» WORK TASK A
Check each statement against the source text below, answering yes if it agrees and no if it does not, and quote the deciding words exactly: (i) Malcolm is 13 years old; (ii) Jones works as a teacher; (iii) Malcolm was being driven to school when he mentioned a kid he didn't like.
» WORK TASK B
List every group of people that the source text names between the dashes after "Real people".
» WORK TASK C
According to the source text, what was the Illinois governor charged with?

» SOURCE TEXT
────────────────────────────────────────

Sherry Jones was driving her 13-year-old son, Malcolm, to school the other morning when he mentioned something about some kid he didn't like.

Something about the kid being a jerk.

Jones told him that wasn't kind. When you speak of people, she said, always speak good of them.

"Look at Barack! . . . During the campaign, no matter what, Obama always took the high road," she told him. "During the debates when John McCain would say a dig, Barack would never react. . . . He was always positive."

Malcolm, who likes a good debate, was, for that moment, quiet.

In that silence, Jones realized that something about her spontaneous, trapped-in-the-car lecture was working. "If my son didn't agree, he would let me know," says Jones, an accountant who lives in Silver Spring. "He always has something else to say. . . . Usually, he will say, 'Yeah, but . . . ' When I use Barack Obama as an example, I can see him. He's quiet. He may sit up a little straighter.

"He hasn't gotten to the point where he says, 'You are right.' " But there is something to be said for him saying nothing.

Parenting can be like that. You take what you can get. Any acknowledgment of the parental lecture. Not getting the "yeah, but" can be the change a mother waits for, a silent proof that her nagging isn't going in one ear and out the other. Proof that some of the blah, blah, blah is sticking. So some parents have leaped from reviewing Obama's Cabinet choices to summoning him up at the breakfast table, invoking his name, words and accomplishments to motivate a dawdling, recalcitrant child.

You could call it Obama discipline or Obama etiquette, and it goes something like this:

Get up! Do you think Obama would have slept late and not made it to school on time?

Why don't you guys share? Don't you think Obama would want you to share?

How much did you read? Obama would have finished the book by now.

Do you think Obama would sneak cigarettes? (Oops.)

Obama has become that nice man up the street you want your kid to grow up to be like. And yet we know this example has pitfalls. Real people -- politicians, presidents, football players, actors, musicians -- made of flesh and blood have this little nagging mortal tendency to make mistakes. People inevitably disappoint, leaving parents with a different teachable moment.

This week provided a sharp lesson in the kind of company you keep, or the company you try to stay away from, when the Illinois governor, from whom Obama has tried to distance himself, was charged with trying to sell Obama's Senate seat.

────────────────────────────────────────

» DATA EXTRACT

Sr -13.865 -3.45 -0.015
Sr -9.907 -3.468 -0.029
Sr -15.87 0.013 -0.013
Sr -3.939 0.019 0.007
Sr -7.923 -0.096 0.101
S -11.873 -2.218 1.778
S -13.802 1.124 1.779
S -9.884 1.159 1.812
S -7.953 -2.33 1.853
Mg -9.91 -1.132 3.247

One S vacancy (Mg12S23Sr12, charge -2), relaxed in r2SCAN+rVV10:
47
Lattice="-7.9259 2.288 -6.4868 -1.9815 -8.008 -6.4868 -9.9074 1.144 6.4868" pbc="T T T"
Mg -9.91 -3.486 -9.583
S -5.824 -5.668 -8.376
S -12.017 -2.231 -8.362
S -7.805 -2.213 -8.383
Sr -11.851 -4.556 -6.599
Sr -7.985 -4.606 -6.645
Sr -9.899 -1.224 -6.559
Sr -15.845 -4.579 -6.451
Sr -3.97 -4.577 -6.454
Sr -13.876 -1.144 -6.464
Sr -5.949 -1.145 -6.459
Sr -7.943 2.278 -6.461
S -5.99 -3.451 -4.695
S -13.828 -3.423 -4.662
S -11.877 0.007 -4.669
S -7.942 -6.857 -4.634
S -3.97 -6.88 -4.616
S -17.844 -3.437 -4.581
S -9.914 -3.446 -4.628
S -7.947 -0.003 -4.623
Mg -13.829 -5.703 -3.254
Mg -5.992 -5.693 -3.269
Mg -7.929 -2.338 -3.27
Mg -4.013 -2.313 -3.256
Mg -9.93 1.127 -3.309
Mg -9.902 -5.712 -3.239
Mg -15.793 -2.256 -3.239
Mg -11.877 -2.296 -3.249
Mg -13.873 1.157 -3.25
Mg -5.995 1.167 -3.109
S -5.956 -1.267 -1.869
S -9.915 -1.154 -1.854
S -1.968 -1.138 -1.866
S -11.903 2.284 -1.859
S -11.883 -4.579 -1.822
S -7.947 -4.586 -1.831
S -13.842 -1.128 -1.831
S -15.852 2.299 -1.823
Sr -7.896 0.032 -0.107
Sr -4.015 0.043 -0.064
Sr -9.909 -3.425 0.037
Sr -11.872 0.011 0.027
S -7.9 -2.245 1.821
S -9.857 1.178 1.821
S -11.898 -2.291 1.878
S -13.881 1.143 1.876
Mg -9.871 -1.115 3.231

One S vacancy (Mg12S23Sr12, charge -1, atomic moments summing to 0.3 μB), loosely relaxed in r2SCAN+rVV10:
47
Lattice="-7.9259 2.288 -6.4868 -1.9815 -8.008 -6.4868 -9.9074 1.144 6.4868" pbc="T T T"
Mg -9.912 -3.446 -9.634
S -5.846 -5.684 -8.363
S -11.975 -2.233 -8.356
S -7.843 -2.222 -8.367
Sr -11.861 -4.56 -6.591
Sr -7.983 -4.607 -6.642
Sr -15.846 -4.577 -6.456
Sr -3.974 -4.576 -6.461
Sr -9.901 -1.195 -6.532
Sr -5.951 -1.15 -6.463
Sr -13.872 -1.142 -6.472
Sr -7.946 2.276 -6.469
S -5.99 -3.456 -4.684
S -13.842 -3.431 -4.659
S -11.876 0.006 -4.66
S -7.94 -6.852 -4.644
S -3.963 -6.878 -4.607
S -17.854 -3.441 -4.587
S -9.907 -3.447 -4.641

────────────────────────────────────────

» TASK RESULT A
(i) Yes: "her 13-year-old son, Malcolm"
(ii) No: "says Jones, an accountant who lives in Silver Spring"
(iii) Yes: "Sherry Jones was driving her 13-year-old son, Malcolm, to school the other morning when he mentioned something about some kid he didn't like."

» TASK RESULT B
- politicians
- presidents
- football players
- actors
- musicians

» TASK RESULT C
Trying to sell Obama's Senate seat.